If you ask those I work with or mentor what my distinctive personal qualities are, I suspect that on the short list you might find empathy. For instance, I often reach out to work colleagues if I know that they face significant challenges, if their skills aren't being fully utilized, if they're not appreciated as much as they should be, if someone on their team has resigned, or on the positive side if they've been doing great work.

It might surprise such people to learn that I am not a naturally empathetic person. Another of my distinctive qualities is a sense of perspective, which in my case is connected with an attitude of distance or detachment. As I've worked more closely with people over the last ten years of my career, I've had to push myself to reach out, to listen, to empathize. By counteracting one of my natural tendencies, I've turned empathy into something approaching the "second nature" of an excellence of character.

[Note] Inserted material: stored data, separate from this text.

crystalline HfTaC2 gate on a-HfSiO4, with 2 interfacial O atoms per nm² | ML-DFT (r2SCAN) (remark: a learned potential made the glass) | unrelaxed interfacial separation energy per unit area: 2.62 J m-2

At the ML-DFT (r2SCAN) level, ThAgAsO (space group I4/mmm) shows a shear modulus of 59 GPa. According to ML-RPBE, the (0001) surface of Sr3CuP2 (space group P3m1) has an O adsorption energy (RPBE) of -1.90 eV. According to ML-DFT (r2SCAN), WMo3Re4 intermetallic (space group C2) has a plasma frequency of 5.65 eV. According to ML-r2SCAN+rVV10, Pd(111) on Al2O3(11−20) (corundum structure) (remark: this method failed a lab check) has a reversible work per unit area to separate the interface into two free surfaces of 1.30 J/m2. At the ML-DFT (r2SCAN) level, As2MgPtO6 (space group P21/c) shows an electron effective mass of 1.52 mₑ. According to ML-DFT (r2SCAN), PbH4C4O6 (space group C2221) (remark: without LO-TO splitting) has a maximum zone-center phonon frequency (no LO-TO splitting) of 3211 cm-1. At the ML-DFT (r2SCAN) level, the (10-1) surface of Nb2Rh2Pd intermetallic (space group C2/m) shows a work function φ of 4.26 eV. At the ML-DFT (r2SCAN) level, an isolated Al solute atom in gallium (Ga) (space group Fd-3m) shows an enthalpy of dissolution of the solute from its elemental form of 0.23 eV. At the ML-r2SCAN+rVV10 level, ZrPoSe2 (space group Pnma) shows a predicted band-gap energy of 0.28 eV. At the ML-DFT (r2SCAN) level, the (010) surface of NdSm2Tb5 intermetallic (space group Pbam) shows an E_surf of 0.99 J/m2. At the ML-r2SCAN+rVV10 level, a-La0.7Hf0.2Si0.1O1.65 (remark: a learned potential made the glass) shows an energy of formation ΔE_f of -3.68 eV/atom. At the ML-DFT (r2SCAN) level, Ti3Nb4MoC8 (titanium niobium molybdenum carbide) (space group P-4m2) shows a predicted band-gap energy of 0.00 eV. At the ML-r2SCAN+rVV10 level, I4/mmm WSi2(101) on top of Im-3m Li(110), lattice match 4 (remark: this method failed a lab check) shows a work per unit area to separate the interface into two free surfaces of 2.28 J/m2. At the ML-DFT (r2SCAN) level, largely disordered Al3Ir on amorphous HfSiO4 with 2 O/nm² between them (remark: a learned potential made the glass; this method failed a lab check) shows an effective work function of the metal on the dielectric of 3.95 eV. At the ML-r2SCAN+rVV10 level, a neutral Te-site vacancy in NaSi3SbTe5 (space group Cm) (Te-rich conditions) shows an energy of formation of 1.43 eV. At the ML-r2SCAN+rVV10 level, RuO3(N2O4) (space group P-1) shows a predicted band-gap energy of 0.55 eV.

Neural-network predictions:

crystal & theory & remark & result \\
\hline
In$_{0.5}$Ga$_{0.5}$As$_{0.1875}$Sb$_{0.8125}$–In$_{0.375}$Al$_{0.25}$Ga$_{0.375}$As heterointerface grown on InP(110) & ML-HSE06 + SOC & this method failed a lab check & ΔE$_{c}$ (In$_{0.375}$Al$_{0.25}$Ga$_{0.375}$As relative to In$_{0.5}$Ga$_{0.5}$As$_{0.1875}$Sb$_{0.8125}$) -0.21 eV \\
ZnSe0.6875Te0.3125/In0.125Al0.75Ga0.125As on GaAs(001) & ML-HSE06 + SOC & this method failed a lab check & ΔE$_{c}$ (In$_{0.125}$Al$_{0.75}$Ga$_{0.125}$As relative to ZnSe$_{0.6875}$Te$_{0.3125}$) 0.10 eV \\
AlAs–Al$_{0.75}$Ga$_{0.25}$As$_{0.875}$P$_{0.125}$ heterointerface grown on In$_{0.4375}$Al$_{0.5625}$P(001) & ML-HSE06 + SOC & this method failed a lab check & ΔE$_{c}$ (Al$_{0.75}$Ga$_{0.25}$As$_{0.875}$P$_{0.125}$ relative to AlAs) 0.09 eV \\
GaAs–In$_{0.875}$Ga$_{0.125}$As$_{0.125}$P$_{0.875}$ heterointerface grown on Si$_{0.25}$Ge$_{0.75}$(001) & ML-HSE06 + SOC & this method failed a lab check & ΔE$_{c}$ (In$_{0.875}$Ga$_{0.125}$As$_{0.125}$P$_{0.875}$ relative to GaAs) -0.18 eV \\
GaSb–GaSb$_{0.9375}$P$_{0.0625}$ heterointerface grown on GaSb(001) & ML-HSE06 + SOC & this method failed a lab check & ΔE$_{c}$ (GaP$_{0.0625}$Sb$_{0.9375}$ relative to GaSb) -0.07 eV \\
Ga$_{0.125}$Al$_{0.875}$Sb–Ga$_{0.5}$In$_{0.5}$Sb heterointerface grown on InAs(001) & ML-HSE06 + SOC & this method failed a lab check & ΔE$_{c}$ (In$_{0.5}$Ga$_{0.5}$Sb relative to Al$_{0.875}$Ga$_{0.125}$Sb) -0.51 eV \\
GaAs0.9375P0.0625/Si0.1875Ge0.8125 on Ge(001) & ML-HSE06 + SOC & this method failed a lab check & ΔE$_{c}$ (Si$_{0.1875}$Ge$_{0.8125}$ relative to GaAs$_{0.9375}$P$_{0.0625}$) 0.01 eV \\
GaSb–In$_{0.625}$Al$_{0.375}$P$_{0.5}$Sb$_{0.5}$ heterointerface grown on InP(001) & ML-HSE06 + SOC & this method failed a lab check & ΔE$_{c}$ (In$_{0.625}$Al$_{0.375}$P$_{0.5}$Sb$_{0.5}$ relative to GaSb) -0.06 eV \\
Hg0.25Zn0.75S0.0625Te0.9375/GaAs0.125Sb0.875 on In0.5Ga0.5P0.5Sb0.5(001) & ML-HSE06 + SOC & this method failed a lab check & ΔE$_{c}$ (GaAs$_{0.125}$Sb$_{0.875}$ relative to Hg$_{0.25}$Zn$_{0.75}$S$_{0.0625}$Te$_{0.9375}$) -0.16 eV \\
In$_{0.9375}$Al$_{0.0625}$As$_{0.875}$P$_{0.125}$–CdTe$_{0.3125}$S$_{0.6875}$ heterointerface grown on CdSe(001) & ML-HSE06 + SOC & this method failed a lab check & ΔE$_{c}$ (CdS$_{0.6875}$Te$_{0.3125}$ relative to In$_{0.9375}$Al$_{0.0625}$As$_{0.875}$P$_{0.125}$) 0.30 eV \\
Si$_{0.15625}$Ge$_{0.71875}$Sn$_{0.125}$–Sn$_{0.0625}$Si$_{0.9375}$ heterointerface grown on Si$_{0.625}$Ge$_{0.375}$(001) & ML-HSE06 + SOC & this method failed a lab check & ΔE$_{c}$ (Si$_{0.9375}$Sn$_{0.0625}$ relative to Si$_{0.15625}$Ge$_{0.71875}$Sn$_{0.125}$) -0.34 eV \\
Ga$_{0.25}$Al$_{0.75}$N–In$_{0.3125}$Al$_{0.5625}$Ga$_{0.125}$N heterointerface grown on Al$_{0.25}$Ga$_{0.75}$N(0001) & ML-HSE06 + SOC & this method failed a lab check & ΔE$_{c}$ (In$_{0.3125}$Al$_{0.5625}$Ga$_{0.125}$N relative to Al$_{0.75}$Ga$_{0.25}$N) -1.26 eV \\
InAs0.75P0.25/CdS on InP(001) & ML-HSE06 + SOC & this method failed a lab check & ΔE$_{c}$ (CdS relative to InAs$_{0.75}$P$_{0.25}$) 0.15 eV \\
In0.875Ga0.125As/AlAs0.3125Sb0.6875 on AlP(001) & ML-HSE06 + SOC & this method failed a lab check & ΔE$_{c}$ (AlAs$_{0.3125}$Sb$_{0.6875}$ relative to In$_{0.875}$Ga$_{0.125}$As) 0.29 eV \\
Si/Ge0.96875Sn0.03125 on GaAs(001) & ML-HSE06 + SOC & this method failed a lab check & ΔE$_{c}$ (Ge$_{0.96875}$Sn$_{0.03125}$ relative to Si) 0.66 eV \\
Ga$_{0.625}$In$_{0.375}$P–ZnTe$_{0.125}$Se$_{0.875}$ heterointerface grown on Si(110) & ML-HSE06 + SOC & this method failed a lab check & ΔE$_{c}$ (ZnSe$_{0.875}$Te$_{0.125}$ relative to In$_{0.375}$Ga$_{0.625}$P) 0.01 eV \\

As Aristotle says in Book Two of the Nicomachean Ethics:

We must consider the things towards which we ourselves also are easily carried away; for some of us tend to one thing, some to another; and this will be recognizable from the pleasure and the pain we feel. We must drag ourselves away to the contrary extreme; for we shall get into the intermediate state by drawing well away from error, as people do in straightening sticks that are bent.

Although I don't want to over-simplify what's involved in cultivating empathy or other character strengths, in my experience much of it is simply stopping to think about other people. "She's been working so hard on this project, I wonder how she's holding up?" "So-and-so just resigned, I should see how his teammates are doing." "I've really been impressed by how she's handled interactions with this client, I think I'll let her manager know." And so on. Such questions naturally lead to being curious about others, to caring about them, and to reaching out to them. By building up a practice of such thoughts and actions, I've become much more empathetic over time.

In future posts I'll explore in greater depth the topic of cultivating various virtues, with insights from thinkers as varied as Aristotle, Confucius, Ben Franklin, and positive psychologists like Martin Seligman and Chris Peterson.